The FRC proposes in the 2018 Corporate Governance Code:
- More demanding criteria for remuneration policies and practices.
- Clearer reporting on remuneration, how it delivers on company strategy, long-term success and its alignment with workforce remuneration.
- Directors exercising independent judgement and discretion on remuneration outcomes, taking account of wider circumstances.
The issues at stake are matching remuneration to performance, and doing it transparently, so that shareholders can perceive the benefit and vote its approval.
ITE Group’s board is seeking to substantially increase performance-based pay for its top executives over the next three years, during which time the board’s Transformation and Growth strategy will be implemented. “The enhanced awards are intended to provide a material incentive to management to focus on driving performance over this period. As the proposed grant levels are significantly higher than the awards made in previous years, shareholders will need to be satisfied with the award size, the rationale provided and with the stretch of the performance targets,” according to a company statement.
What is notable here is the clear explanation of remuneration decisions, along with the appeal to the shareholders – all of this just as the FRC lays out in the new Code.
Corporate Governance Code Says More Women on Boards
The new Corporate Governance Code places great emphasis on boardroom diversity, with particular attention to increasing the number of women on boards.
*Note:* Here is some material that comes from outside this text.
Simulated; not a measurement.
{"formula": "MoSeS", "space_group": "P-3m1", "property": "infrared spectrum", "method": {"name": "r²SCAN+rVV10, from the harmonic vibrations at Γ and the Born charges, with the response to a field in r²SCAN", "program": "dft", "known_error": "In our tests of r²SCAN on 200 measured infrared and Raman lines of 41 crystals, half of the frequencies were within 1.6% and nine in ten within 7%, soft ones worst, but no intensity was compared with a measurement."}, "notes": ["By symmetry, the optical modes are 3A1g + 3Eg, seen in Raman spectra alone; and 2A2u + 2Eu, seen in infrared spectra alone.", "The lines are at their harmonic, transverse frequencies. Stability away from Γ wasn't calculated. Intensities are areas, averaged over directions and for a mole of the formula as it's written. A relative one has the largest as 100, and is null where symmetry forbids the line. Brackets give the direction of the field that is absorbed. Only the main shares of the kinetic energy are given. A line with no motion named may still stretch bonds."], "caution": "The crystal's structure or ground state is in some doubt; see the notes after the results.", "values": {"infrared_active_lines": 4, "strongest_line_cm-1": 352, "its_intensity_km_per_mol": 41.7, "total_intensity_km_per_mol": 62.6, "highest_polar_longitudinal_frequency_cm-1": 441, "lines": [{"frequency_cm-1": 21, "symmetry": "Eg", "relative_intensity": null, "raman_active": true, "kinetic_energy": "Mo 47%, Se 38%, S 15%"}, {"frequency_cm-1": 43, "symmetry": "A1g", "relative_intensity": null, "raman_active": true, "kinetic_energy": "Mo 47%, Se 38%"}, {"frequency_cm-1": 207, "symmetry": "Eu (⊥ c)", "relative_intensity": 39, "raman_active": false, "kinetic_energy": "Se 58%, S 28%", "motion": "stretches Mo–Se"}, {"frequency_cm-1": 208, "symmetry": "Eg", "relative_intensity": null, "raman_active": true, "kinetic_energy": "Se 57%, S 27%, Mo 15%", "motion": "stretches Mo–Se"}, {"frequency_cm-1": 293, "symmetry": "A2u (∥ c)", "relative_intensity": 2, "raman_active": false, "kinetic_energy": "Se 60%, Mo 21%, S 19%", "motion": "stretches Mo–Se"}, {"frequency_cm-1": 297, "symmetry": "A1g", "relative_intensity": null, "raman_active": true, "kinetic_energy": "Se 61%, Mo 21%, S 18%", "motion": "stretches Mo–Se"}, {"frequency_cm-1": 352, "symmetry": "Eu (⊥ c)", "relative_intensity": 100, "raman_active": false, "kinetic_energy": "S 57%, Mo 39%", "motion": "stretches Mo–S"}, {"frequency_cm-1": 353, "symmetry": "Eg", "relative_intensity": null, "raman_active": true, "kinetic_energy": "S 57%, Mo 38%", "motion": "stretches Mo–S"}, {"frequency_cm-1": 441, "symmetry": "A2u (∥ c)", "relative_intensity": 10, "raman_active": false, "kinetic_energy": "S 66%, Mo 33%", "motion": "stretches Mo–S"}, {"frequency_cm-1": 446, "symmetry": "A1g", "relative_intensity": null, "raman_active": true, "kinetic_energy": "S 67%, Mo 31%", "motion": "stretches Mo–S"}]}, "structure": {"cell": {"a": 3.241, "c": 12.871}, "sites": [["Mo", "2c", 0, 0, 0.2375], ["Se", "2d", "1/3", "2/3", 0.3688], ["S", "2d", "1/3", "2/3", 0.1193]], "relaxed_in": "r²SCAN+rVV10", "starting_structure": "a calculated one from the Materials Project"}, "ground_state": {"method": "r²SCAN+rVV10", "program": "dft", "energy_above_hull_meV_per_atom": 16, "magnetic_order": "none"}, "notes_on_the_results": {"notes": ["The Born charges, as means over directions and each element's atoms, are −0.99 for Mo, 0.68 for Se and 0.31 for S.", "The remaining notes are on the crystal's structure and ground state.", "At its size, the gap in r²SCAN+rVV10 is typically 20 to 40% too narrow, by our tests, and can be under half the real one."]}, "run_times": {"this_property": ["r²SCAN+rVV10 finite-difference Γ-point phonons with their ground state (6 atoms, 225 k-points): 51 s on 4 vCPUs (Intel Xeon).", "r²SCAN DFPT permittivity and Born charges with their ground state (6 atoms, 225 k-points, 225-point k-mesh for the density and further k-points of its own for the field's response): 40 s on 4 vCPUs (Intel Xeon).", "Together these used 6.1 vCPU-minutes."]}}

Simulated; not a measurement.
{"formula": "BaSrZnAl", "space_group": "R3m", "property": "one free layer's structure and bands, and the energy to peel it off the crystal", "method": {"name": "r²SCAN+rVV10", "program": "dft", "known_error": "Layers with moments or a Hubbard U are all but untested against measurement, and in our tests of r²SCAN+rVV10 on others its exfoliation energies lay within the wide scatter of measurements for three crystals and 35% under the one measurement for a fourth, and of gapless layers only graphene has been compared, whose work function it put 0.3 eV too low."}, "notes": ["The layer is polar, so its work functions are for its lower face and then its upper one, by the heights in its structure.", "The layer's values leave out spin–orbit coupling.", "The free layer keeps the order of spins that it has within the crystal, and no other was tried.", "r²SCAN can give a metal moments that the real one lacks, so the layer's may be false, and so may the bands that it has with them.", "The layer was relaxed with about 14 Å of vacuum between its images, keeping its symmetry, and wasn't tested for distortions or unstable vibrations. Its cell is converged to about 0.3% by its stress, with any steps made between relaxations in fixed cells.", "The space group and the ground state are the bulk crystal's, as are the sizes of the errors in the later notes, though their warnings about the method hold for the layer too.", "The remaining notes are on the crystal's structure and ground state.", "r²SCAN+rVV10 can give a metal moments that are too large, or that the real one lacks, and can choose the wrong order."], "caution": "Some of these results are doubtful; see the notes after them.", "values": {"exfoliation_energy_meV_per_Å2": 35.7, "exfoliation_energy_meV_per_atom": 158, "layer_band_gap_eV": 0.0, "layer_states_at_fermi_level_per_eV_per_atom": 0.67, "layer_work_function_eV": [2.55, 2.58], "layer_step_in_vacuum_level_eV": 0.03, "layer_magnetic_order": "ferromagnetic", "layer_net_moment_μB_per_formula_unit": 0.65, "layer_thickness_between_outermost_nuclei_Å": 4.25, "layer_strain_when_freed_percent": 1.3, "layer_spacing_in_the_crystal_Å": 8.43, "shortest_contact_between_layers_Å": 4.75}, "structure": {"free_layer": {"layer_group_in_its_standard_setting": "p3m1", "cell": {"a": 4.586, "b": 4.586, "gamma": 120.0}, "columns": ["element", "x", "y", "height_Å"], "atoms": [["Ba", 0.0, 0.0, -2.124], ["Sr", 0.0, 0.0, 2.124], ["Zn", 0.3333, 0.6667, 0.157], ["Al", 0.6667, 0.3333, 0.121]], "relaxed_in": "r²SCAN+rVV10"}, "bulk_crystal": {"cell": {"a": 4.528, "c": 25.295}, "sites": [["Ba", "3a", 0, 0, 0], ["Sr", "3a", 0, 0, 0.1765], ["Zn", "3a", 0, 0, 0.427], ["Al", "3a", 0, 0, 0.7592]], "relaxed_in": "r²SCAN+rVV10", "starting_structure": "a calculated one from the Alexandria database"}}, "ground_state": {"method": "r²SCAN+rVV10", "program": "dft", "energy_above_hull_meV_per_atom": 29, "magnetic_order": "ferromagnetic", "kind_of_order_is_decided_in_this_method": false}, "notes_on_the_results": {"notes": ["Those differ slightly, which adds to the error of any difference between the runs, and can by itself fail a check.", "The shortest contact between the crystal's layers is Ba–Sr, which may be partly a chemical bond, unlike those in the van der Waals crystals of our tests.", "The remaining notes are on the crystal's structure and ground state.", "The magnetic order is undecided, since no order with opposed spins was tried."]}, "run_times": {"this_property": ["r²SCAN+rVV10 single point, 5 runs (4 atoms, 1,152 k-points, spin-polarised): 37 to 74 s each on 16 vCPUs (AMD EPYC), summing to 4.1 min.", "r²SCAN+rVV10 single point, 2 runs (4 atoms, 144 k-points, spin-polarised, cell with vacuum): 4.8 to 7.0 min each on 4 vCPUs (AMD EPYC).", "r²SCAN+rVV10 relaxation in a fixed cell, 3 runs (4 atoms, 144 k-points, spin-polarised, cell with vacuum): from 40 s (3 steps) to 3.0 min (5 steps) on 16 vCPUs (AMD EPYC), summing to 4.7 min.", "r²SCAN+rVV10 single point with band energies (4 atoms, 144 k-points, bands at 95 k-points, spin-polarised, cell with vacuum): 2.9 min on 16 vCPUs (AMD EPYC).", "Together these used 3.9 vCPU-hours."]}}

According to a 2018 report by the University of Exeter, considerable progress has been made in increasing the diversity of UK boards. In 2017, women made up 27.7 per cent, on average, of FTSE 100 boards, up from 12.5 per cent in 2010. (This had reached 29.0 per cent by July 2018.)
“However, there is evidence that momentum has tailed off and progress on increasing female representation at the top of companies has stalled,” the report complains.
Apparently, male resistance to this kind of good governance continues on UK boards. The UK government backed Hampton-Alexander review records some of the worst explanations given by the Chairs and CEOs of FTSE 350 companies for not appointing women to their boards – “e.g., ‘women don’t fit’, ‘all the good ones have already gone’ or ‘most women don’t want the hassle.’”https://www.gov.uk/government/news/revealed-the-worst-explanations-for-not-appointing-women-to-ftse-company-boards
A good example of best-practice governance in this area is the Weir Group, an engineering firm – one of the few tech companies in the UK with a firm policy of helping women shatter the glass ceiling – 27 per cent of the board are women, and so are 29 per cent of the executives.
Weir was cited by former Business Secretary Vince Cable as one of the best employers in the category of promotion of women.
“Although Weir operates within industries which are traditionally dominated by men, we are committed to making Weir a more diverse and inclusive workplace and we will continue to deliver opportunities for women to develop their careers. By
2020 we have committed to ensuring that 1/3 of the Board, the Group Executive[s] and their direct reports will be female, In addition the Board will annually review our progress against gender pay D&I initiatives,” explains Chief People Officer Rosemary McGinness in a statement.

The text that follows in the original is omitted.